Re: What I am missing

Yes - it establishes provenance and protects against unauthorized 
manipulation. CSP is only as good as the content it protects. If the 
content has been manipulated server side - e.g. by unauthorized access - 
CSP is worthless.

Michaela



On 11/19/2014 10:03 AM, ☻Mike Samuel wrote:
> Browser signature checking gives you nothing that CSP doesn't as far
> as the security of pages composed from a mixture of content from
> different providers.
>
> As Florian points out, signing only establishes provenance, not any
> interesting security properties.
>
> I can always write a page that runs an interpreter on data loaded from
> a third-party source even if that data is not loaded as script, so a
> signed application is always open to confused deputy problems.
>
> Signing is a red herring which distracts from the real problem : the
> envelope model in which secrets are scoped to the whole content of the
> envelope, makes it hard to decompose a document into multiple trust
> domains that reflect the fact that the document is really composed of
> content with multiple different provenances.
>
> By the envelope model, I mean the assumption that the user-agent
> receives a document and a wrapper, and makes trust decisions for the
> whole of the document based on the content of the wrapper.
>
> The envelope does all of
> 1. establishing a trust domain, the origin
> 2. bundles secrets, usually in cookies and headers
> 3. bundles content, possibly from multiple sources.
>
> Ideally our protocols would be written in such a way that secrets can
> be scoped to content with a way to allow nesting without inheritance.
>
> This can be kludged on top of iframes, but only at the cost of a lot
> of engineering effort.
>
> On Wed, Nov 19, 2014 at 10:27 AM, Michaela Merz
> <michaela.merz@hermetos.com> wrote:
>> I don't disagree. But what is wrong with the notion of introducing an
>> _additional_ layer of certification? Signed script and/or html would most
>> certainly make it way harder to de-face a website or sneak malicious code
>> into an environment.  I strongly believe that just for this reason alone, we
>> should think about signed content - even without additional potentially
>> unsafe functionality.
>>
>> Michaela
>>
>>
>>
>> On 11/19/2014 09:21 AM, Pradeep Kumar wrote:
>>
>> Michaela,
>>
>> As Josh said earlier, signing the code (somehow) will not enhance security.
>> It will open doors for more threats.
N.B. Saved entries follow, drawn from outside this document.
compound & symmetry & system & method & remark & result \\
\hline
(1 1 0) AgBaSe3Y surface & Cmcm, no. 63 & 12.1 Å film & PBEsol & - & electron affinity (EA) 3.33 eV \\
S5SeZn6 & Pm, no. 6 & neutral sulfur interstitial (S_i), 24-atom cell & HISS & - & theoretical largest eigenvalue gap in the neighborhood of the Fermi level 2.963 eV; theoretical E_gap (HOMO-LUMO) 2.963 eV \\
In2TiV3 & Amm2, no. 38 & - & r²SCAN & - & bulk elastic modulus 134 GPa \\
Al5Au5Sr2 & Pmmm, no. 47 & mercury incorporated on the aluminum sublattice (HgAl) (next to 3 Al and 5 Au), 1 in 10 & r²SCAN & - & energy of substitution 0.64 eV \\
C5Hf6O & C2/m, no. 12 & - & HISS & doubtful & mean density of states in a window of roughly ±0.4 eV centred on E_F 0.164 states/eV per atom \\
Sc2Mo2C3 & C2/m & (001) surface, 10.3 Å film & PBEsol & - & mean density of states in a window of roughly ±0.2 eV centred on E_F 0.600 states/eV per atom \\
In4Mg5Pd4 & P-1, no. 2 & neutral boron interstitial (B_i), 26-atom cell, from the pure elements & HSE06 & doubtful: it includes the strain energy of another functional's geometry & defect formation enthalpy ΔH_f 2.58 eV \\
(1 0 0) Au3Pd2Sn2 surface & C2/m, no. 12 & 13.8 Å film & PBEsol & - & mean density of states in a window of roughly ±0.2 eV centred on E_F 0.311 states/eV per atom \\
MgRhRuZr & F-43m, no. 216 & iron incorporated on the rhodium sublattice (FeRh), 1 in 8 & PBEsol & doubtful & net spin magnetic moment per cell 1.74 Bohr magnetons \\
Co5Hf & F-43m, no. 216 & - & r²SCAN & - & mean density of states in a window of roughly ±0.4 eV centred on E_F 1.039 states/eV per atom; spin polarization near the Fermi level -63.82 %; highest spin moment of any atom 1.863 Bohr magnetons \\
Ba7In3O2 & P2/m & Y substituting for Ba (site 3 of 4), 1 in 14 & PBEsol & - & mean density of states in a window of roughly ±0.4 eV centred on E_F 0.525 states/eV per atom \\
chalcopyrite AgGaS2 & I-42d & Y substituting for Ag, 1 in 16 & rMS-RPBEl & doubtful: it includes the strain energy of another functional's geometry & energy of substitution -0.71 eV \\
CuC4N2H4Cl2 & C2/m & sheet, 1 layer & HISS & - & total magnetic moment per atom 0.08 Bohr magnetons per atom \\
CoIrTa4 & P4/mcc, no. 124 & neutral missing cobalt atom (VCo), 24-atom cell & PBEsol & - & mean density of states in a window of roughly ±0.4 eV centred on E_F 0.923 states/eV per atom \\
Ni3P & - & (001)-oriented film, about 10 Å thick & r²SCAN & - & mean density of states in a window of roughly ±0.2 eV centred on E_F 0.575 states/eV per atom \\
AgCs3F4 & Immm, no. 71 & neutral missing silver atom (VAg), 32-atom cell & r²SCAN & - & average nearest-neighbor outward relaxation at the defect site 0.349 Å; largest atomic shift in the host crystal 0.350 Å \\
Na2TlAs & P21/m & - & PET-OMat-S (machine-learned potential) & - & bulk elastic modulus 17 GPa \\
(0 1 0) Ba2CaO6W surface & C2/m, no. 12 & 5.9 Å film & r²SCAN & - & electron affinity (EA) 1.95 eV \\
Al5Pt & I4/mcm, no. 140 & gold incorporated on the platinum sublattice (AuPt), 1 in 4 & PBEsol & doubtful & mean density of states in a window of roughly ±0.4 eV centred on E_F 0.228 states/eV per atom \\
Ge6Nb2Ta & C222, no. 21 & tin incorporated on the tantalum sublattice (SnTa), 1 in 4 & r²SCAN & - & a-axis length 4.974 Å; unit-cell edge length b 8.708 Å; lattice parameter c 6.856 Å; avg. dopant–NN distance (10 neighbors) 2.932 Å; lattice volume change on a per-atom basis 2.359 % \\
BaLa5Sb6 & C2/m, no. 12 & hafnium incorporated on the lanthanum sublattice (HfLa) (site 3 of 3), 1 in 15 & r²SCAN & - & mean density of states in a window of roughly ±0.4 eV centred on E_F 0.393 states/eV per atom \\
Pt2Ag5 & C2/m & (100) surface, 8.9 Å film & PBEsol & doubtful & mean density of states in a window of roughly ±0.2 eV centred on E_F 0.316 states/eV per atom \\
PtSe6Ta2 & - & neutral missing tantalum atom (VTa) in a sheet, 27-atom cell & PBEsol & doubtful & work function φ 5.00 eV \\
FeMoNiPt & - & (100)-oriented film, about 7 Å thick & r²SCAN & doubtful & work function φ 4.69 eV \\
SeS & P212121 & Cl substituting for Se (site 2 of 2), 1 in 16 & vdW-DF2 & - & net spin magnetic moment per cell 0.999 Bohr magnetons; highest spin moment of any atom 0.291 Bohr magnetons \\
CaMgS2 & - & (001) film, about 8 Å thick (on the ordered crystal's own axes), with Mn for the outermost Mg & PBEsol & - & total magnetic moment per atom 0.83 Bohr magnetons per atom \\
CaScS2 & R-3m & - & r²SCAN & - & mean density of states in a window of roughly ±0.4 eV centred on E_F 0.416 states/eV per atom \\
MnAl & Pm-3m & (110) surface, 6.2 Å film & PBEsol & - & work function φ 4.76 eV \\
(0 1 0) Mg2Pd3Pt surface & Cmmm, no. 65 & 12.1 Å film & r2SCAN+SOC & doubtful & mean density of states in a window of roughly ±0.2 eV centred on E_F 0.529 states/eV per atom \\
Hf5Ru6Ta & Immm, no. 71 & - & HSE12s & - & mean density of states in a window of roughly ±0.4 eV centred on E_F 0.265 states/eV per atom \\
Pd6CuAl2 & Fmmm & (001) surface, 12.1 Å film & LDA & - & work function φ 5.07 eV \\
InSb-IV & Cmcm, no. 63 & yttrium incorporated on the indium sublattice (YIn) (site 1 of 2), 1 in 12 & rMS-RPBEl & - & mean density of states in a window of roughly ±0.4 eV centred on E_F 0.384 states/eV per atom \\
Q: What does DFT-PBEsol give for Ga5Al3As8 in Amm2?
A: The hole effective mass (harmonic mean over directions) is 0.134 m_e.

In the lab, TiO2 (anatase, I41/amd) shows a hole mass of 0.8 m_e.
Q: What does DFT-r2SCAN give for hollandite TiO2 in I4/m (remark: doubtful)?
A: The hole effective mass (harmonic mean over directions) is 2.030 m_e.

Q: What does DFT-r2SCAN give for CuScOS in R-3m, no. 166?
A: The hole effective mass (harmonic mean over directions) is 0.852 m_e.

Q: What does DFT-PBEsol give for Si3C4 in C2/m, no. 12 (+4.5% [100]/[010] shear strain)?
A: The hole effective mass (harmonic mean over directions) is 0.464 m_e, the energy relative to the unstrained structure is 12.41 meV atom⁻¹ and the shear stress τ is 8.815 GPa.

Q: What does rVV10 give for C26H16O2 in P21/c, no. 14 (remark: doubtful: the cell isn't fully relaxed)?
A: The hole effective mass (harmonic mean over directions) is 1.784 m_e.

Task: estimate the r2SCAN+D3(BJ) result for C6H6N2O2Se in P-1.
Answer: hole effective mass (harmonic mean over directions) 2.840 m_e

Task: estimate the DFT-r2SCAN result for graţianite (Bi2MnS4) (ferromagnetic order).
Answer: hole effective mass (harmonic mean over directions) 0.579 m_e and maximum local spin moment 4.420 μB

Task: estimate the DFT-PBEsol result for Mg4HgSe2Te3 in R3m, no. 160.
Answer: hole effective mass (harmonic mean over directions) 0.229 m_e

Task: estimate the DFT-HSE06 result for scheelite-type YVO4 in I41/a (-4.5% uniaxial strain along [001]) (remark: doubtful).
Answer: hole effective mass (harmonic mean over directions) 2.022 m_e

Task: estimate the DFT-PBEsol result for LiNO3 in R-3c (+1% uniaxial strain along [1-100]) (remark: doubtful).
Answer: hole effective mass (harmonic mean over directions) 3.501 m_e

Q: What does rev-vdW-DF2 give for SbS2 in C2/m, no. 12 (remark: doubtful)?
A: The hole effective mass (harmonic mean over directions) is 0.295 m_e.

Q: What does DFT-r2SCAN give for Mg2Pb4Se5Te in P-3m1, no. 164 (+2.4% (11-20) biaxial strain)?
A: The hole effective mass (harmonic mean over directions) is 0.197 m_e, the energy relative to the unstrained structure is 8.608 meV atom⁻¹ and the average in-plane stress (σ_xx + σ_yy)/2 (tensile > 0) is 1.977 GPa.

Task: estimate the DFT-r2SCAN result for MgGeAl2In2O8 in Cm.
Answer: hole effective mass (harmonic mean over directions) 1.689 m_e

Q: What does DFT-r2SCAN give for Hg2BeSeTe2 in Imm2, no. 44 (remark: doubtful)?
A: The hole effective mass (harmonic mean over directions) is 0.108 m_e.

Q: What does GLLB-SC give for ordered MgS0.25Se0.75 in Amm2, no. 38?
A: The hole effective mass (harmonic mean over directions) is 0.671 m_e.

Q: What does r2SCAN+D3(BJ) give for BiSe2 in P-1, no. 2 (at 2 gigapascals)?
A: The hole effective mass (harmonic mean over directions) is 0.284 m_e.

Q: What does HLE16 give for AuKS2O8 in P-1, no. 2 (remark: doubtful)?
A: The hole effective mass (harmonic mean over directions) is 3.882 m_e.

Q: What does DFT-r2SCAN give for AgLuSSe in C2/m, no. 12?
A: The hole effective mass (harmonic mean over directions) is 0.384 m_e.

Q: What does GLLB-SC give for C10H6Tl2F4N4 in C2/m (at 3 GPa) (remark: doubtful)?
A: The hole effective mass (harmonic mean over directions) is 2.514 m_e.

Q: What does rVV10 give for Li2ReCl6 in P-31m (remark: not the ground state; doubtful)?
A: The hole effective mass (harmonic mean over directions) is 3.243 m_e.

Q: What does DFT-r2SCAN give for Sn3Cd2S3Se2 in R-3m, no. 166?
A: The hole effective mass (harmonic mean over directions) is 0.348 m_e.

Task: estimate the DFT-r2SCAN result for Hf3Sr4O10 in I4/mmm, no. 139 (-0.5% (110) biaxial strain).
Answer: hole effective mass (harmonic mean over directions) 1.369 m_e, energy relative to the unstrained structure 0.752 meV atom⁻¹ and average in-plane stress (σ_xx + σ_yy)/2 (tensile > 0) -1.513 GPa

Q: What does GLLB-SC give for Cu2CsP in I41/amd, no. 141 (at 0.5 gigapascals) (remark: doubtful)?
A: The hole effective mass (harmonic mean over directions) is 0.909 m_e.

Task: estimate the LAK result for BiSeI in P21/m.
Answer: hole effective mass (harmonic mean over directions) 2.979 m_e

Task: estimate the rev-vdW-DF2 result for C6H4ClNO in P21, no. 4 (-2% (100) biaxial strain) (remark: doubtful).
Answer: hole effective mass (harmonic mean over directions) 2.494 m_e

Q: What does DFT-PBEsol give for layered perovskite Ta2SrK2O7?
A: The hole effective mass (harmonic mean over directions) is 1.849 m_e.

Q: What does DFT-PBEsol give for BiHgBaCs in F-43m, no. 216?
A: The hole effective mass (harmonic mean over directions) is 0.332 m_e, the G_Hill is 11.39 GPa, the VRH Young's modulus is 29.06 GPa, the elastic tensor component C11 is 32.33 GPa and the elastic tensor component C12 is 16.20 GPa.

Q: What does r2SCAN+D3(BJ) give for C2H6Se6 in P21/c, no. 14?
A: The hole effective mass (harmonic mean over directions) is 2.013 m_e.

Q: What does rev-vdW-DF2 give for GaBN2 in P-6m2, no. 187 (at 4 gigapascals) (remark: doubtful)?
A: The hole effective mass (harmonic mean over directions) is 0.519 m_e.

Q: What does rev-vdW-DF2 give for ordered Hf0.8Zr0.2S2 in C2/m, no. 12 (+3% [010]/[001] shear strain)?
A: The hole effective mass (harmonic mean over directions) is 0.711 m_e, the energy relative to the unstrained structure is 3.230 meV atom⁻¹ and the shear stress τ is 1.567 GPa.

Task: estimate the vdW-DF2 result for PtSnS4 in C2/m, no. 12.
Answer: hole effective mass (harmonic mean over directions) 0.557 m_e

Q: What does SCAN give for HfZrBa2O6 in P4/mmm, no. 123 (remark: doubtful)?
A: The hole effective mass (harmonic mean over directions) is 1.266 m_e.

It's better and more open, transparent
>> and in sync with the spirit of open web to give the control to end user and
>> not making them to relax today on behalf of other signing authorities.
>>
>> On 19-Nov-2014 8:44 pm, "Michaela Merz" <michaela.merz@hermetos.com> wrote:
>>> You are correct. But all those services are (thankfully) sand boxed or
>>> read only. In order to make a browser into something even more useful, you
>>> have to relax these security rules a bit. And IMHO that *should* require
>>> signed code - in addition to the users consent.
>>>
>>> Michaela
>>>
>>>
>>>
>>> On 11/19/2014 09:09 AM, Pradeep Kumar wrote:
>>>
>>> Even today, browsers ask for permission for geolocation, local storage,
>>> camera etc... How it is different from current scenario?
>>>
>>> On 19-Nov-2014 8:35 pm, "Michaela Merz" <michaela.merz@hermetos.com>
>>> wrote:
>>>>
>>>> That is relevant and also not so. Because Java applets silently grant
>>>> access to a out of sandbox functionality if signed. This is not what I am
>>>> proposing. I am suggesting a model in which the sandbox model remains intact
>>>> and users need to explicitly agree to access that would otherwise be
>>>> prohibited.
>>>>
>>>> Michaela
>>>>
>>>>
>>>>
>>>>
>>>>
>>>> On 11/19/2014 12:01 AM, Jeffrey Walton wrote:
>>>>> On Wed, Nov 19, 2014 at 12:35 AM, Michaela Merz
>>>>> <michaela.merz@hermetos.com> wrote:
>>>>>> Well .. it would be a "all scripts signed" or "no script signed" kind
>>>>>> of a
>>>>>> deal. You can download malicious code everywhere - not only as scripts.
>>>>>> Signed code doesn't protect against malicious or bad code. It only
>>>>>> guarantees that the code is actually from the the certificate owner ..
>>>>>> and
>>>>>> has not been altered without the signers consent.
>>>>> Seems relevant: "Java’s Losing Security Legacy",
>>>>> http://threatpost.com/javas-losing-security-legacy and "Don't Sign
>>>>> that Applet!", https://www.cert.org/blogs/certcc/post.cfm?EntryID=158.
>>>>>
>>>>> Dormann advises "don't sign" so that the code can't escape its sandbox
>>>>> and it stays restricted (malware regularly signs to do so).